Advertising on one platform for one gender doesn't mean the job is only for one gender. And if job was open to one gender only, there're already laws against that...
Saying that "FB is not a single gender platform" is like saying that "Higher education is not a single gender platform".
Recruiting only from Barnard doesn't mean that job is only for one gender either.
You're missing their point about using limits on the market supply to discriminate for a job - i.e. even if that job is "open to all", but you've limited applicants to one gender.

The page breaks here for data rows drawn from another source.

According to r²SCAN, a (10-11)-oriented surface of Cu6Al (No. 166) (11.2 Å thick layer) has a work function of 4.43 eV.
At the HSE06 level, a slab model of the (010) surface of MgCdZn3Te5 (thickness: approx. 9 Å, indexing: ordered cell, substitution: S for outermost Te) shows a calculated smallest direct gap of 2.400 eV.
DFT results

At the r²SCAN level, Pd4AuAl [C2/m] shows an average Bader charge of Pd of -0.38 e, an average Bader charge of Au of -0.32 e and an average Bader charge of Al of 1.85 e.
According to r²SCAN, LiCdZn2F8 [C2/m] has an average volume per atom of 11.9 Å³/atom.
At the r²SCAN level, TiNbCu4 [Immm] shows a B0 of 166 GPa.
According to r²SCAN, Sc5Zr [P-62m] has a g(EF) of 1.02 per eV per atom.
According to r²SCAN, TiNbWIr [F-43m] has a lightness (L*) of 84, a CIE 1976 a* coordinate of 4, a CIE 1976 b* coordinate of 2 and a chroma in the CIE L*a*b* colour space of 4.
At the r²SCAN level, Sc2Ir3Al9 [C2/c] shows an average volume per atom of 15.9 Å³/atom.
At the r²SCAN level, U4PS3 [R-3m] shows a magnetic moment per atom of 1.29 μB per atom.
According to r²SCAN, BaCu2Se2 [Fddd] has a shear modulus of 18.9 GPa, a Young's modulus of elasticity of 51.4 GPa, a transverse contraction ratio of 0.36, a mass per unit volume of 6.17 g/cm³, a K of 59.4 GPa and a Ranganathan–Ostoja-Starzewski anisotropy index of 2.8.
According to HSE, Na2Cu(SO4)2·6H2O [P21/c] has a calculated energy gap of 4.72 eV.
At the r²SCAN level, Sr2NiCuN [P4/mmm] shows a B0 of 65 GPa.
At the r²SCAN level, LaMo2Ge2C [P4/mmm] shows an interband contribution to ε2 at 0.5 eV of 26, an interband contribution to ε2 at 0.75 eV of 27, an interband contribution to ε2 at 1 eV of 26, an interband contribution to ε2 at 1.25 eV of 23, an interband contribution to ε2 at 1.5 eV of 24 and an interband contribution to ε2 at 2 eV of 21.
At the HSE level, NaFe(SO4)F·2H2O [P21/m] shows a calculated energy gap of 4.30 eV.
According to r²SCAN, MgZn(SO4)2 [P21/c] has a B0 of 76 GPa.
According to r²SCAN, Sr3Pd20Ge6 [Fm-3m] has a bare conduction-electron plasma energy Ep of 3.13 eV, a lowest volume plasmon energy Ep of 23.04 eV, a localised surface plasmon Q factor (−ε1/ε2) for 633 nm light of 0.35, a solar absorptivity of the opaque material of 44 %, a visible light transmittance of a 10 nm film of 34 % and a ⟨ε2^inter⟩ (800–2500 nm) of 31.
According to r2SCAN+U, LiCeO2 [P21/c] has a C44 of 39.3 GPa, a C55 of 57.7 GPa, a C66 of 65.3 GPa, a C15 of 27.5 GPa, a C25 of -7.7 GPa and a C35 of -13.7 GPa.
At the r²SCAN level, BaSn4 [I4/mmm] shows a ratio of absorption cross-section to particle volume for a small sphere suspended in water at wavelengths of 400 to 700 nm of 12 μm²/μm³ and a ratio of absorption cross-section to particle volume for a small sphere suspended in water at wavelengths of 700 to 1350 nm of 3.9 μm²/μm³.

HR and legal depts that don't want their company to be sued for violating Title VII will make sure that they aren't recruiting only from Barnard, unless they're some bona fide exception (e.g. hiring models for women's clothing). This idea that they need to recruit from men's only career fairs is your own.
I'm saying that one-gender-only job advertising is not a novelty that happened for the first time in Facebook.
As other commenter pointed out, how is this different from advertising in women/men magazine? Should we ban those as well? Sure, one can argue that their readers are only 98% one gender. But then some people on FB lie about their gender and some browse FB on somebody else's account. E.g. My GF never logs out off Facebook on shared devices and I see ads targeting women all the time.
All in all, we should look at bigger problem of targeted advertising rather exclusive loaded cases. I've no idea what targeted advertising line is "good enough". On the other hand, targeted advertising is definitely causing massive societal problems and political polarisation.